- _Document segment_
[PATCH v2 2/2] drm/xe: Use the filelist from drm for ccs_mode change

Thu Oct 10 16:02:56 UTC 2024

On Thu, Oct 10, 2024 at 04:33:08PM +0530, Vivekanandan, Balasubramani wrote:
>On 08.10.2024 18:00, Matthew Brost wrote:
>> On Tue, Oct 08, 2024 at 05:24:32PM +0000, Matthew Brost wrote:
>> > On Tue, Oct 08, 2024 at 11:55:03AM -0500, Lucas De Marchi wrote:
>> > > On Tue, Oct 08, 2024 at 03:42:09PM +0000, Matthew Brost wrote:
>> > > > On Tue, Oct 08, 2024 at 10:20:15AM -0500, Lucas De Marchi wrote:
>> > > > > On Tue, Oct 08, 2024 at 02:54:19PM +0000, Matthew Brost wrote:
>> > > > > > On Tue, Oct 08, 2024 at 01:06:28PM +0530, Balasubramani Vivekanandan wrote:
>> > > > > > > Drop the exclusive client count tracking and use the filelist from the
>> > > > > > > drm to track the active clients. This also ensures the clients created
>> > > > > > > internally by the driver won't block changing the ccs mode.
>> > > > > > >
>> > > > > > > Fixes: ce8c161cbad4 ("drm/xe: Add ref counting for xe_file")
>> > > > > >
>> > > > > > Is this really fixing anything. As far as I can tell nothing upstream
>> > > > > > opens a file internally (i.e. xe_file_open) is never called directly.
>> > > > >
>> > > > > should fix this case:
>> > > > >
>> > > > > 	open()
>> > > > > 	close()
>> > > > > 			<---- race here
>> > > > > 	change_ccs_mode()
>> > > > >
>> > > > > because the close is not completely sync - the cleanup where the
>> > > > > previous number of clients is decremented is executed too late and
>> > > > > subject to a race fixed here.
>> > > > >
>> > > >
>> > > > Ah, ok. But then IMO just move the clients.count decrement to
>> > > > xe_file_close. I try to preach solid locking / layering and this seems
>> > > > to go against this idea.
>> > >
>> > > why do you want to track the exact same thing in 2 ways, one in drm and
>> > > the other in xe? "Are there clients connected?" is something drm_file
>> > > answer and doesn't need to be duplicated in the individual drivers.
>> > >
>> >
>> > Well layering, making assumptions about the file list means, and not
>> > randomly deciding what we can and can't do with locks we don't own.
>> >
>>
>> I looked at this a bit more, if we want to do it this way then I think
>> at a minimum we need a drm helper for this.
>>
>> e.g.,
>>
>> bool drm_device_user_clients_open(struct drm_device *dev)
>> {
>> 	lockdep_assert(&dev->filelist_mutex);
>>
>> 	return !!list_empty(&dev->filelist);
>> }
>
>Still the driver would be required to use the filelist_mutex outside the
>drm layer. So will not solve the layering problem completely.

- _What is needed_
According to the email thread about the drm/xe ccs_mode patch, which commit hash is given in the "Fixes:" line?

- _Data block_

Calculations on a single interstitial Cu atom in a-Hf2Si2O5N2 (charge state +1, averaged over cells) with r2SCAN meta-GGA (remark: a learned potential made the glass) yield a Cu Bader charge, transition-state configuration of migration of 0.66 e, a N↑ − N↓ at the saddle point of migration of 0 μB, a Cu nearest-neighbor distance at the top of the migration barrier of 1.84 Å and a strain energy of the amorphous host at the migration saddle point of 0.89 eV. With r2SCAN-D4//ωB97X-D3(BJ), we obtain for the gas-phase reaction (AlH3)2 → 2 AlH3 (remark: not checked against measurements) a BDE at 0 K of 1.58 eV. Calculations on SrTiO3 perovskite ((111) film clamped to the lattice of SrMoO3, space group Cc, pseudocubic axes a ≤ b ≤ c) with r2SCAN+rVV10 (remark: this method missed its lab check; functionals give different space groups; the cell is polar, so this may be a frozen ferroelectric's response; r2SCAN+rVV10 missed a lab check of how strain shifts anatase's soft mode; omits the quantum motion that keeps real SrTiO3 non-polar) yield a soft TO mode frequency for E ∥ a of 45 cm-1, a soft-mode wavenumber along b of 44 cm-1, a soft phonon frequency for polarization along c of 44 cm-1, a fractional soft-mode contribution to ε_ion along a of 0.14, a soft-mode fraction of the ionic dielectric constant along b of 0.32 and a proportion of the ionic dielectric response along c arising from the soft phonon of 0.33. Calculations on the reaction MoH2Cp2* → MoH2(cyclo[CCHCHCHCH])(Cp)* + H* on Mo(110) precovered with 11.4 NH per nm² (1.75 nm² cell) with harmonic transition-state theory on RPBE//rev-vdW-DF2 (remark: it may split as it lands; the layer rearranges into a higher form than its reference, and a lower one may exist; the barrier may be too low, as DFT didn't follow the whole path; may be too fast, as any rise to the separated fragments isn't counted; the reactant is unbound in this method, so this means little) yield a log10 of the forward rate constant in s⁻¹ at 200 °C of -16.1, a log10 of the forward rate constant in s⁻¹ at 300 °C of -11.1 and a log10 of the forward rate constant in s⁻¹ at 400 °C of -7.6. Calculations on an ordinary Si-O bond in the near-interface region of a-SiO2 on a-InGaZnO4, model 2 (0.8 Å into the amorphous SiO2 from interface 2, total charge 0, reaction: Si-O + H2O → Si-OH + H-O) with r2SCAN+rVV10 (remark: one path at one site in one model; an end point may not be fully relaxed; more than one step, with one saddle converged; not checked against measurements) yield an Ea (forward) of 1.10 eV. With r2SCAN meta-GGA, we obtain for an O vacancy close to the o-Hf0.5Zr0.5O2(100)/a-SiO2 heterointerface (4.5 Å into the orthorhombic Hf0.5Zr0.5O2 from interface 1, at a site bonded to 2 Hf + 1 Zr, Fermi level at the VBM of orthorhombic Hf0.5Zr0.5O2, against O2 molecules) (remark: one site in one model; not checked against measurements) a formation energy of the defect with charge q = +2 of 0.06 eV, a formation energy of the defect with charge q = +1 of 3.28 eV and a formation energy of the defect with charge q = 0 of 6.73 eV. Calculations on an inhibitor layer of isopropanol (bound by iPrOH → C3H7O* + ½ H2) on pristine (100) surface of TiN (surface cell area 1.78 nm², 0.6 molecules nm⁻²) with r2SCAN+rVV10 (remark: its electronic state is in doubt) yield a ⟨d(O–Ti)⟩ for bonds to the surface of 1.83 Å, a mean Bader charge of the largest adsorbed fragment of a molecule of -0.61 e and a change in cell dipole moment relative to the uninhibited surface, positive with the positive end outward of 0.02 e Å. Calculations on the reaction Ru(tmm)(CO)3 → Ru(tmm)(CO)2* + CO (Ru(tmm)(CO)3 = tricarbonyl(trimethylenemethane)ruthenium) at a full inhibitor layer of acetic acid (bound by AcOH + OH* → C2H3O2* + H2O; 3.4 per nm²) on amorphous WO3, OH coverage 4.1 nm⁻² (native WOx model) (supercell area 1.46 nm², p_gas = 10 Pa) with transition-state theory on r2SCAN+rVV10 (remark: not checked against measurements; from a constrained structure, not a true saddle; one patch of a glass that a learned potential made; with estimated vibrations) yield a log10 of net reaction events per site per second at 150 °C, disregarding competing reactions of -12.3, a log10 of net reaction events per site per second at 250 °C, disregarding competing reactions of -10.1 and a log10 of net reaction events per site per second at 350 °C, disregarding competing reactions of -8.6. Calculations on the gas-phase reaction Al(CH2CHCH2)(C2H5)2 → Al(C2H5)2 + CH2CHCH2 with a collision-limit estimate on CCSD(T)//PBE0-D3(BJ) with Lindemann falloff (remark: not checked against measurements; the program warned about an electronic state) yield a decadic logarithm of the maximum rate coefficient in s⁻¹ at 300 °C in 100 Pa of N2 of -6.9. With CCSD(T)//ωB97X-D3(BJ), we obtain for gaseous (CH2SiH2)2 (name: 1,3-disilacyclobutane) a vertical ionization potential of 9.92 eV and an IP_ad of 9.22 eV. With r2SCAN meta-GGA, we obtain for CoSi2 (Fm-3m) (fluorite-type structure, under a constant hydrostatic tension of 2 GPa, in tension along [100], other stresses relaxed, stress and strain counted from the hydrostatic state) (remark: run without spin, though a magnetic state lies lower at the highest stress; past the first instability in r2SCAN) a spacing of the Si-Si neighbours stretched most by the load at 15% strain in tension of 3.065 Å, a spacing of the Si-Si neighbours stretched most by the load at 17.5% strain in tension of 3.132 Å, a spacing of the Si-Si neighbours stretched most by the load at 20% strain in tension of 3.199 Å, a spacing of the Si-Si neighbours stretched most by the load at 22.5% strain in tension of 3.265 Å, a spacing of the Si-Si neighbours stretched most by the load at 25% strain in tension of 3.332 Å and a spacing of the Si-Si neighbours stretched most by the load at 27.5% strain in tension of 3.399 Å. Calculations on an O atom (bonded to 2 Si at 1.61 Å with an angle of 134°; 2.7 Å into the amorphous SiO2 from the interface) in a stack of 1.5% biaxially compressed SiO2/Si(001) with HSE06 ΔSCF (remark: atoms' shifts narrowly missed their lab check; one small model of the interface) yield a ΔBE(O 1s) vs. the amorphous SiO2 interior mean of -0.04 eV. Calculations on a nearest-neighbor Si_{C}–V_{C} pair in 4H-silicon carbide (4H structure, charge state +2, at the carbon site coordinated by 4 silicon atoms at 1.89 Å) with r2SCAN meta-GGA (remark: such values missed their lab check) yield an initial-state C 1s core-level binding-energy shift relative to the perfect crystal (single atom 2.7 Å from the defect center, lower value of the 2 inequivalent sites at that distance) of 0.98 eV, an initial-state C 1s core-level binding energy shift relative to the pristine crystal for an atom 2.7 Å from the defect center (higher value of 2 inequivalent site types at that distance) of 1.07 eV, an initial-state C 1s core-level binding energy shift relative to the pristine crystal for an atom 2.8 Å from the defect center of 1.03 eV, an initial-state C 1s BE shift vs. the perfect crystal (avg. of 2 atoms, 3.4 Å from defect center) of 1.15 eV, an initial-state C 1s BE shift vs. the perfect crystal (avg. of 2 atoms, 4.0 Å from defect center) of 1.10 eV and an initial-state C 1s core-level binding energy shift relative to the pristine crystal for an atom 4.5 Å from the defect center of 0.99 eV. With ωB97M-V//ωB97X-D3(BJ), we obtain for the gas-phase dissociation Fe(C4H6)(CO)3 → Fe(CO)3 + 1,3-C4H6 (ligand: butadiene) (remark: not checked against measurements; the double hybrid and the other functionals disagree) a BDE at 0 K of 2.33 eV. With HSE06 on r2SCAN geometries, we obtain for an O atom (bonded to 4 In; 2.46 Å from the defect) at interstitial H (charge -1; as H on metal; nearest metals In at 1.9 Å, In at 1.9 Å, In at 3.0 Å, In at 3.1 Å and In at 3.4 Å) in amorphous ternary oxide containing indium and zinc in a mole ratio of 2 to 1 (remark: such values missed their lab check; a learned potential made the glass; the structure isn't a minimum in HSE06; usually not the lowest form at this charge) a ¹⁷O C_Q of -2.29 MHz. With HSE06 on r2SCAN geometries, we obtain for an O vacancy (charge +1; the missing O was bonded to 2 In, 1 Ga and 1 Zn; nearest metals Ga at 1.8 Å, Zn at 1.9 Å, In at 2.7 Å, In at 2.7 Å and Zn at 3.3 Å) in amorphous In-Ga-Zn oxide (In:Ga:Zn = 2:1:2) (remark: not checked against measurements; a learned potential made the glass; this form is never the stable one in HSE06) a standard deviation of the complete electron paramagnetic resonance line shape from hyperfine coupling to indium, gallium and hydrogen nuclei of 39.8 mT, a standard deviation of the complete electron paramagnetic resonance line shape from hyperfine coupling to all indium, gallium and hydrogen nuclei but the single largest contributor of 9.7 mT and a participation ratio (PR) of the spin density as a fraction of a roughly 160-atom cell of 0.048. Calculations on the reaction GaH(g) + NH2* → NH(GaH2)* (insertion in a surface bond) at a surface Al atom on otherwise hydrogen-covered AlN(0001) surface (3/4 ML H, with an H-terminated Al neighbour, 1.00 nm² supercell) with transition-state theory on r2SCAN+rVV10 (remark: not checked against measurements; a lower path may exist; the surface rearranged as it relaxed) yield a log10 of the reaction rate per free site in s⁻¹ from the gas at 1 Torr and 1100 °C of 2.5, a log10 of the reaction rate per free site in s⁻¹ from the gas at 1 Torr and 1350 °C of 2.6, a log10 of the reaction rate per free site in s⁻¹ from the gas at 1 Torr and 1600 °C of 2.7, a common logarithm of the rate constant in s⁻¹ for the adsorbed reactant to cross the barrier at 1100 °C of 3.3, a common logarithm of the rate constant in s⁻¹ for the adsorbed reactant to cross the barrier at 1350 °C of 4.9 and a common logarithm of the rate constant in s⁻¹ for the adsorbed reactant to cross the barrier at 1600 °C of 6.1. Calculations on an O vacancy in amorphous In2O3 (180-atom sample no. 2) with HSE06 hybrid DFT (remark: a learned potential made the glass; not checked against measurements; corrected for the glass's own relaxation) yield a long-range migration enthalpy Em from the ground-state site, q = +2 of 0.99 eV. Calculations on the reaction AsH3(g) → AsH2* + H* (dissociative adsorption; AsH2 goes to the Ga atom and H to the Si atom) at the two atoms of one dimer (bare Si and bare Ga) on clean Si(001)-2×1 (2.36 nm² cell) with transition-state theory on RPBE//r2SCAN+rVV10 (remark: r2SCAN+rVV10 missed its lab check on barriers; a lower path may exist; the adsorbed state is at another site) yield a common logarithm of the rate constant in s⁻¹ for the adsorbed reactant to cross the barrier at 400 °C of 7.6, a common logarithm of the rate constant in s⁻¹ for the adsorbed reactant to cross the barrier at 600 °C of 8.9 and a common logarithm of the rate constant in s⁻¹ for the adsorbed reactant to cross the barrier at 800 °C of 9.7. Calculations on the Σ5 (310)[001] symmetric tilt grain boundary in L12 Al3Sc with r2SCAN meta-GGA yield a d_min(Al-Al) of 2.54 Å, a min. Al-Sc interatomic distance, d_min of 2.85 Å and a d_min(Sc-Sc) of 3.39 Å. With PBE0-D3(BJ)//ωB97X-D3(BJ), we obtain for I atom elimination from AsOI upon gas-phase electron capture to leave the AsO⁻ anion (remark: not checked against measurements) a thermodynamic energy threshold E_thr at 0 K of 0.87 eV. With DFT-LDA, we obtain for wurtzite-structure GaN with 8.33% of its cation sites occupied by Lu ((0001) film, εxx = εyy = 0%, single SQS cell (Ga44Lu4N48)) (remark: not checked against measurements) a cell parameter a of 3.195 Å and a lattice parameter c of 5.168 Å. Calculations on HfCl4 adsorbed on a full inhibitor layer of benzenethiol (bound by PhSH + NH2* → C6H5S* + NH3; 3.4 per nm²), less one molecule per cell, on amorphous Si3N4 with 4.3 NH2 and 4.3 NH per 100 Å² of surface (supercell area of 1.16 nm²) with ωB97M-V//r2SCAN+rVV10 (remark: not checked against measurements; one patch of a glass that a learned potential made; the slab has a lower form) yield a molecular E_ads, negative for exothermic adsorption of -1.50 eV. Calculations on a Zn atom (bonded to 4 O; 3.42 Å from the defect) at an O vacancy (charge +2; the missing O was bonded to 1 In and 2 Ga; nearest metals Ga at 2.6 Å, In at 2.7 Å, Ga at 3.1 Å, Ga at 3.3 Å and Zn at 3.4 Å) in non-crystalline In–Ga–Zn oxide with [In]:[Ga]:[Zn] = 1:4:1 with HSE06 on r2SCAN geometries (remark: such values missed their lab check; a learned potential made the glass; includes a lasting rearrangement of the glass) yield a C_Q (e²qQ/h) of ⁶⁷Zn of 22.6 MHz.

- _Expected answer_
ce8c161cbad4